Adam Wallace, the night before he was burnt at the stake
sang the entire book of Psalms by heart to his jailers as they had taken away
his Bible.
Joan Waste, a blind girl, purchased a New Testament with
money she earned from knitting. She would pay people a penny or two to read the
Bible to her so she could memorize it. They burnt her at the stake at the age
of 22.
Nicholas Ridley, before he was burned, had his family
memorize a large part of the Bible.
Rather than television or your rap and rock CD’s Tyndale
would admonish parents;
“Thou shalt buy them wholesome books, as the holy gospel,
the epistles of the holy apostles, yea both the New Testament and Old
Testament, that they may understand and drink of the sweet fountain and waters
of life. Bring thy children to the church, to hear the sermon; and when thou
shalt come home, thou shalt ask them what they have kept in memory of the
sermon.”
Key 7: Read the
Bible again and again: “Whereby, when ye read, ye may understand my knowledge
in the mystery of Christ)” Ephesians 3:4
Cranmer’s Prologue to the Great Bible says;
“Peradventure, they will say unto me” how and if we
understand not that we read, that is contained in the books. What then?

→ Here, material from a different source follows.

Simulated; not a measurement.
{"formula": "VNi4Pt4", "space_group": "P1", "property": "orbital make-up of the electronic states", "method": {"name": "r²SCAN, with Löwdin's projections of the states", "program": "our DFT code", "known_error": "In our tests on 61 crystals, our DFT code and VASP agreed within 0.05 eV on a centre and 1 point on a share nine times in ten, but another choice of orbitals often changes a share by 10 to 60% of itself, and typically moves a centre by 0.1 eV, or by 0.3 for an early metal's d and 0.7 for a metal's p."}, "notes": ["Our DFT code projects the states on free atoms' orbitals, made orthogonal by Löwdin's method, and our own script averages over energy, so counts and shares are approximate.", "A shell's centre is the mean energy of the middle 80% of its filled states, over all its element's atoms, and its marks are the means around their 10% and 90% points. Its count includes its share of the bonds, so a formally empty shell has one too.", "Energies are from the Fermi level, and states are counted down to −12 eV, or −17 for V 3d. A shell may have gaps between its marks, so its centre is a mean and needn't be a level. Weight in a distant band can pull a mark far out, and the centre too.", "Densities of states are of both spins, and are converged to about 5%, except beside narrow peaks and in dips. Those at the Fermi level are averaged over about 0.1 eV, so beside a steep edge they take in its tail.", "The rest of the states lies in shells that aren't named, such as most elements' outer s, or in no orbital, as between the atoms. Most metals' empty p shells aren't projected on, so their neighbours' counts and shares take in part of that weight.", "These states are calculated without spin–orbit coupling, which would split Pt 5d.", "The remaining notes are on the crystal's structure and ground state.", "r²SCAN can give a metal moments that are too large, or that the real one lacks, and can choose the wrong order."], "values": {"filled_shells": {"V 3d": {"electrons_per_atom": 3.8, "centre_eV": -2.58, "lower_mark_eV": -5.7, "upper_mark_eV": -0.4}, "Ni 3d": {"electrons_per_atom": 8.8, "centre_eV": -2.02, "lower_mark_eV": -4.2, "upper_mark_eV": -0.6}, "Pt 5d": {"electrons_per_atom": 9.0, "centre_eV": -4.01, "lower_mark_eV": -6.2, "upper_mark_eV": -1.2}}, "states_at_the_fermi_level_per_eV_per_atom": 0.98, "mean_states_per_eV_per_atom_in_ranges_from_the_fermi_level": {"−1.5 to 0 eV": 1.46, "−0.3 to 0 eV": 0.93, "0 to 0.3 eV": 1.07, "0 to 1.5 eV": 0.83}, "shares_at_the_fermi_level_percent": {"Ni 3d": 53, "Pt 5d": 24, "V 3d": 13, "the rest": 10}, "states_at_the_fermi_level_per_eV_per_atom_of_its_element": {"V 3d": 1.16, "Ni 3d": 1.17, "Pt 5d": 0.53}}, "structure": {"cell": {"a": 4.545, "b": 4.597, "c": 5.945, "alpha": 82.73, "beta": 74.79, "gamma": 79.41}, "sites": [["V", "1a", 0, 0, 0], ["Ni", "1a", 0.1097, 0.2273, 0.555], ["Ni", "1a", 0.2238, 0.4576, 0.1109], ["Ni", "1a", 0.3303, 0.6791, 0.6645], ["Ni", "1a", 0.8846, 0.7706, 0.4475], ["Pt", "1a", 0.421, 0.8955, 0.2321], ["Pt", "1a", 0.538, 0.1178, 0.7755], ["Pt", "1a", 0.6827, 0.3279, 0.3336], ["Pt", "1a", 0.8035, 0.5536, 0.8817]], "relaxed_in": "r²SCAN", "starting_structure": "a calculated one from the Alexandria database"}, "ground_state": {"method": "r²SCAN", "program": "our DFT code", "energy_above_hull_meV_per_atom": 55, "magnetic_order": "ferrimagnetic"}, "notes_on_the_results": {"notes": ["Within 1.5 eV of the Fermi level the density of states, per eV and atom and averaged over about 0.1 eV, is highest (2.05) at −1.45 eV. Within 1.5 eV of the Fermi level it is lowest (0.53) at +1.40 eV."]}, "run_times": {"this_property": ["Our DFT code, r²SCAN single point with density of states (9 atoms, 384 k-points, 2,700-point k-mesh for the density of states, spin-polarised): 9.6 min on 16 vCPUs (Intel Xeon)."]}}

Suppose, thou understand not the deep and profound
mysteries of scripture, yet can it not be, but that much
fruit and holiness must come and grow unto thee by the reading: for it cannot
be that thou shouldest be ignorant in all things alike. For the Holy Ghost hath
so ordered and tempered the scriptures, that in them as well publicans,
fishers, and shepherds may find their edification. Who is there of so simple
wit and capacity, but he may be able to perceive and understand them? These be
but excuses and cloaks for the raiment, and coverings of their own idle
slothfulness, I cannot understand it. What marvel? How shouldest thou
understand, if thou wilt not read, nor look upon it? Take the books into thine
hands, read the whole story, and that thou understandest keep it well in
memory; that thou understandest not, read it again and again. And I doubt not,
but God seeing thy diligence and readiness will himself vouchsafe with his Holy
Spirit to illuminate thee, and to open unto thee that which was locked from
thee….Every man should read by himself at home in the mean days and time,
between sermon and sermon. Take the book in hand, read, weigh, and perceive.
When ye be at home in your houses, ye apply yourselves from time to time to the
reading of the Holy Scriptures. Let no man make excuse and say: ‘I am busy. It
is not for me to read the scriptures.”